Friday, March 08, 2013
Today’s Topic: Always Wealthy
Today’s Text: Revelation 2:9a (ESV) I know your tribulation and your poverty (but you are rich)…
My kids make fun of me for it. As we travel to North Dakota to see family my wife usually makes a slightly sarcastic comment about it every time we get close. You see, I love windmills. If I had my way I would have a tall traditional farm windmill in my front yard. For some reason they have an aesthetic appeal as my eyes scan the farmlands of the Midwest.
Near my wife’s home town is a huge wind farm, with several miles of huge wind-powered generators reaching high into the sky. I love them. They can be seen from twenty miles away, which is about when the joking starts. As the distance diminishes, an optical illusion begins. It becomes very difficult to discern the rotational direction of the arms on the tower. From one perspective they look like they are travelling clockwise, but as we get closer and the angle of perspective changes they actually are turning in the opposite direction. The fact is they always turn in the same direction, but one’s viewing perspective can make them appear to be turning the other way.
Perspective matters. Jesus told His church in Smyrna to look at life from the right perspective. From the human perspective they appeared to be in trouble and in poverty; but from God’s perspective they were rich.
This morning in my devotions, Charles Spurgeon wrote this:
God’s people have their trials. It was never designed by God, when He chose His people, that they should be an untried people. They were chosen in the furnace of affliction; they were never chosen to worldly peace and earthly joy. Freedom from sickness and the pains of mortality was never promised them; but when their Lord drew up the charter of privileges, He included chastisements amongst the things to which they should inevitably be heirs.

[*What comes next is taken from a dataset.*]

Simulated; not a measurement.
{"formula": "Na2SrSn3O8", "space_group": "R3m", "property": "spin–orbit splittings at the band edges", "method": {"name": "r²SCAN with spin–orbit coupling", "program": "dft", "known_error": "In our tests on 11 semiconductors with no atom heavier than tellurium, r²SCAN's split-off energies were typically 5% under the measured ones (in Carrier and Wei, arXiv:cond-mat/0403409), while its gaps are usually too narrow, and its spin splittings have had only one test against measurement (Sakano et al., arXiv:1205.3005)."}, "notes": ["The bands, and so the gap, were made self-consistent with spin–orbit coupling, with no atom moved.", "Coordinates of k are in the reciprocal axes of the conventional cell.", "The remaining notes are on the crystal's structure and ground state.", "The gap of an oxide of Zn, Cd, In or tetravalent Sn in r²SCAN is often half the real one."], "values": {"r²SCAN_gap_without_the_coupling_eV": 2.46, "r²SCAN_gap_with_the_coupling_eV": 2.47, "valence_top_at": "near k = (0.33, 0.33, 0.5)", "conduction_bottom_at": "Γ", "valence_spin_splitting_meV": 0, "conduction_spin_splitting_meV": 0, "conduction_spin_splitting_coefficient_α_eV_Å": "under 0.05"}, "structure": {"cell": {"a": 6.423, "c": 16.91}, "sites": [["Na", "3a", 0, 0, 0], ["Na", "3a", 0, 0, 0.3805], ["Sr", "3a", 0, 0, 0.6227], ["Sn", "9b", 0.1681, 0.8319, 0.832], ["O", "3a", 0, 0, 0.2352], ["O", "3a", 0, 0, 0.7659], ["O", "9b", 0.1498, 0.8502, 0.1024], ["O", "9b", 0.1877, 0.8123, 0.5628]], "relaxed_in": "r²SCAN", "starting_structure": "a calculated one from the Alexandria database"}, "ground_state": {"method": "r²SCAN", "program": "dft", "energy_above_hull_meV_per_atom": 80, "magnetic_order": "none"}, "notes_on_the_results": {"notes": ["Without the coupling, neither edge is a threefold level that lies clear of the other bands, so no split-off energy is given.", "Spins at the valence edge: the band's two branches lie within 1 meV of each other. The edge is a valley away from the k-points at which time reversal makes them meet, so it has no linear coefficient. Of such points the band comes nearest to the edge at the zone-boundary point k = (0, 0.5, 1), 71 meV lower, near which its branches part by 2αk, with α of 0.30 eV Å along [1 0 0] and next to nothing across it.", "Spins at the conduction edge: the band's two branches lie within 1 meV of each other. Near Γ they have no splitting that is linear in k, or one with a coefficient under 0.05 eV Å. The fit gives about 0.011, which is too small to be resolved here."]}, "run_times": {"this_property": ["r²SCAN+SOC single point with band energies (14 atoms, 4×4×4 k-mesh, with a search for the band edges over many further k-points): 27 s on 16 vCPUs (Intel Xeon)."]}}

Trials are a part of our lot; they were predestinated for us in Christ’s last legacy. So surely as the stars are fashioned by his hands, and their orbits fixed by Him, so surely are our trials allotted to us: He has ordained their season and their place, their intensity and the effect they shall have upon us. Good men must never expect to escape troubles; if they do, they will be disappointed, for none of their predecessors have been without them.
Mark the patience of Job; remember Abraham, for he had his trials, and by his faith under them, he became the “Father of the faithful.” Note well the biographies of all the patriarchs, prophets, apostles, and martyrs, and you shall discover none of those whom God made vessels of mercy, who were not made to pass through the fire of affliction. It is ordained of old that the cross of trouble should be engraved on every vessel of mercy, as the royal mark whereby the King’s vessels of honor are distinguished.
But although tribulation is thus the path of God’s children, they have the comfort of knowing that their Master has traversed it before them; they have His presence and sympathy to cheer them, His grace to support them, and His example to teach them how to endure; and when they reach “the kingdom,” it will more than make amends for the “much tribulation” through which they passed to enter it.
We are so rich in Christ. Our troubles do not define us as poor. Our lifestyles do not increase or decrease our value. Our earthly treasures will all be lost, but our eternal inheritance is secured and kept by the power of God, ready to be revealed in Christ’s presence. If you are struggling with that truth, maybe a change of perspective is necessary.